There always is so much to do in the few weeks between Thanksgiving and Christmas: so many presents to buy and wrap; so many cards to sign, address, stamp and mail - to say nothing of writing a personal note on each.
There are cookies to bake, children’s programs to attend; a tree to decorate; a house to trim; people to entertain. …
Add to that mix something totally unexpected, and the whole thing can become overwhelming. And when it does, the holiday magic is in danger of dissolving into cynicism.
To keep the spirit fresh, try looking at holiday priorities with a new eye: It feels good to dig into your coin purse to help a homeless man sitting in front of a fast-food restaurant buy a burger and a cup of coffee.
But it’s an even better feeling to dig into your wallet and hand the man a dollar bill before he has a chance to say anything.
That’s like giving to The Spokesman-Review Christmas Fund. Only, instead of the hungry man, substitute a little girl with saucer-sized eyes sitting on Santa’s lap with her Christmas wish list.
Now picture that girl’s mother as she watches, wondering how she will tell her daughter that Santa must have lost his way to their house on Christmas Eve, but that maybe next year he will bring two gifts to make up for the doll she particularly wanted this year.
It doesn’t take much from we who have to make a huge difference in the lives of those who do not.

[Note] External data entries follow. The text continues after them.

tetragonal Rb2GeF2Cl4 [No. 139]; r2SCAN+D3(BJ)-ATM; volume: 25 Å³ per atom
tetragonal RePt3 intermetallic [No. 139]; HISS; elastic constant C13: 262.1 GPa; elastic constant C33: 502.3 GPa; elastic constant C44: 206.0 GPa; Poisson's ratio (Hill average): 0.296; longitudinal speed of sound in a polycrystal: 5.075 km/s; transverse speed of sound in a polycrystal: 2.734 km/s
orthorhombic TaGa2SbO8 [No. 65]; RPA@r2SCAN; formation energy: -2.2 eV per atom
trigonal strontium gallium hydride (SrGa2H2) [No. 164]; LDA; volume: 14 Å³ per atom [measured: volume = 15.71 Å³/atom (diffraction)]
hexagonal Pd2Ge, (0001) plane strained biaxially by -1%; PBEsol; volume: 15 Å³ per atom
Ga2Al2PSb3 [Pmm2]; r2SCAN; mean electron effective mass: 0.15 electron masses
tetragonal MoIr intermetallic [No. 123], constrained to the VIr lattice; r2SCAN; lowest optical phonon at the zone centre (negative if imaginary): 171.7 cm⁻¹
Al2B [P63/mmc]; r2SCAN (remark: doubtful); density of states within about 0.2 eV of the Fermi level: 0.381 states/eV per atom
cubic Mn2CoAl intermetallic [No. 216], -1% strain applied along the [001] axis; HLE17; largest spin moment on one atom: 3.761 μB
Ti5Si [Cmmm]; r2SCAN; density: 4.591 g/cm³; mean distance to the nearest neighbour: 2.734 Å; lattice constant a: 3.907 Å; lattice constant b: 12.96 Å; lattice constant c: 3.820 Å; mean distance from the Si site to its 12 nearest neighbours: 2.815 Å
tetragonal Li2KPS4 [No. 121]; HSE06; lowest optical phonon at the zone centre (negative if imaginary): 86.59 cm⁻¹
InGaP2 [C2/m]; HSE06; volume: 19 Å³ per atom
cubic GaP; PBEsol; volume: 20 Å³ per atom [measured: volume = 20.24 Å³/atom (diffraction)]
tetragonal calcium nickel phosphide (Ca2Ni3P4) [No. 115]; PBEsol; volume: 15 Å³ per atom
monoclinic PtSeS [No. 10]; BEEF-vdW (remark: doubtful: it relaxed to a cell whose proportions differ from the given one's by over 8%); energy of mixing from PtS2 and PtSe2 in the R-3m structure: 3.762 meV/atom
tetragonal AlGa2BN4 [No. 111], (001) plane strained biaxially by +1.5%; MS2; energy relative to the unstrained cell: 4.512 meV/atom; mean in-plane stress, positive in tension: 4.995 GPa
YCrF6 [R-3], -4.5% biaxial strain in the (0001) plane; r2SCAN (remark: without LO-TO splitting); highest zone-center phonon frequency: 627 cm⁻¹
VPt2Al [Fm-3m]; PBEsol (remark: doubtful: the cell is unstable against strain in DFT); elastic constant C11: 152.0 GPa; elastic constant C12: 239.7 GPa; elastic constant C44: 64.45 GPa
Sc6Au4AlIn [I4/mmm]; PET-OMat-S (machine-learned potential); lowest optical phonon at the zone centre (negative if imaginary): 29.14 cm⁻¹
rhombohedral tin sulfide (SnS2) [No. 166], (0001) plane strained biaxially by -1.6%; rev-vdW-DF2; energy relative to the unstrained cell: 5.211 meV/atom; mean in-plane stress, positive in tension: -2.304 GPa
trigonal beryllium cadmium zinc telluride (Be2CdZnTe4) [No. 156]; GAM; volume: 29 Å³ per atom
trigonal B4N3As [No. 156], (0001) plane strained biaxially by +1.2%; PBEsol; resistivity from phonons at 300 K (in the basal plane): 50.30 μΩ cm; resistivity from phonons at 300 K (along c): 218.8 μΩ cm; electron-phonon coupling constant λ: 0.862; electrons' mean free path at 300 K: 3.378 nm
monoclinic In3AlPAsSb2 [No. 8]; r2SCAN; density: 5.078 g/cm³; mean distance to the nearest neighbour: 2.611 Å; lattice constant a: 14.58 Å; lattice constant b: 4.347 Å; lattice constant c: 7.554 Å; β of the conventional cell: 99.93 °
TaTi3Au2 [Amm2]; HISS; density of states within about 0.2 eV of the Fermi level: 0.614 states/eV per atom
hcp Al [P63/mmc]; r2SCAN; resistivity from phonons at 300 K (in the basal plane): 2.655 μΩ cm; resistivity from phonons at 300 K (along c): 2.173 μΩ cm; electron-phonon coupling constant λ: 0.439; electrons' mean free path at 300 K: 21.22 nm [measured: Al (Fm-3m): resistivity = 2.655 μΩ cm (293 K, 99.99+% pure), electron–phonon coupling constant = 0.4; Al (fcc, Fm-3m): resistivity = 2.7 μΩ cm (298 K)]
cubic PtCu2Al intermetallic [No. 216]; LDA; volume: 13 Å³ per atom
orthorhombic GaAsO4 [No. 20]; r2SCAN; mean electronic relative permittivity: 2.750; long-wavelength refractive index (mean over directions): 1.658
Al2SiO5 [Cmcm]; r2SCAN (remark: without LO-TO splitting); highest zone-center phonon frequency: 1005 cm⁻¹
trigonal MoTa3Ge2C2 [No. 156]; SOGGA; formation energy: -0.5 eV per atom
Sr2SCl2 [R-3m]; LDA; mean electron effective mass: 0.60 electron masses
rhombohedral GeSbSe3 [No. 148]; r2SCAN+D3(BJ); formation energy: -0.3 eV per atom
rhombohedral sodium rhodium selenide (NaRhSe2) [No. 166]; MACE-MPA-0 (machine-learned potential); shear modulus (Hill average): 20.90 GPa; Young's modulus (Hill average): 53.83 GPa; elastic constant C11: 102.8 GPa; elastic constant C12: 41.09 GPa; elastic constant C13: 24.29 GPa; elastic constant C33: 41.78 GPa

Six people each giving 50 cents to the homeless man would buy him a hot lunch - or, three people digging a little deeper, but still without “pain” to themselves, would make life a little unexpectedly easier for the man and fill him with a bit more dignity.
That’s what your dollars do with the Christmas Fund: They can make the difference between a happy holiday for children and their families and a day spent like any other day.
At the Christmas Bureau, parents can select a gift for each child who is 18 or younger, wrap it up and put it under the tree so there will be something to anticipate opening on Christmas morning.
Your Christmas Fund gift also provides parents with food vouchers to help make a tasty holiday dinner.
Through the Christmas Fund, creating a brighter day for those in need doesn’t require a whole lot of any one individual - but collectively, the fund does an enormous amount of good.
There are others who already have helped this year’s Christmas Fund, including an anonymous donor who made a gift of $100 in October.
Mike and Jodi Walker and some of their Spokane friends gave $119, and an $111 check was received from Dorian Studio, 161 S. Post, after last year’s final Christmas Fund statement.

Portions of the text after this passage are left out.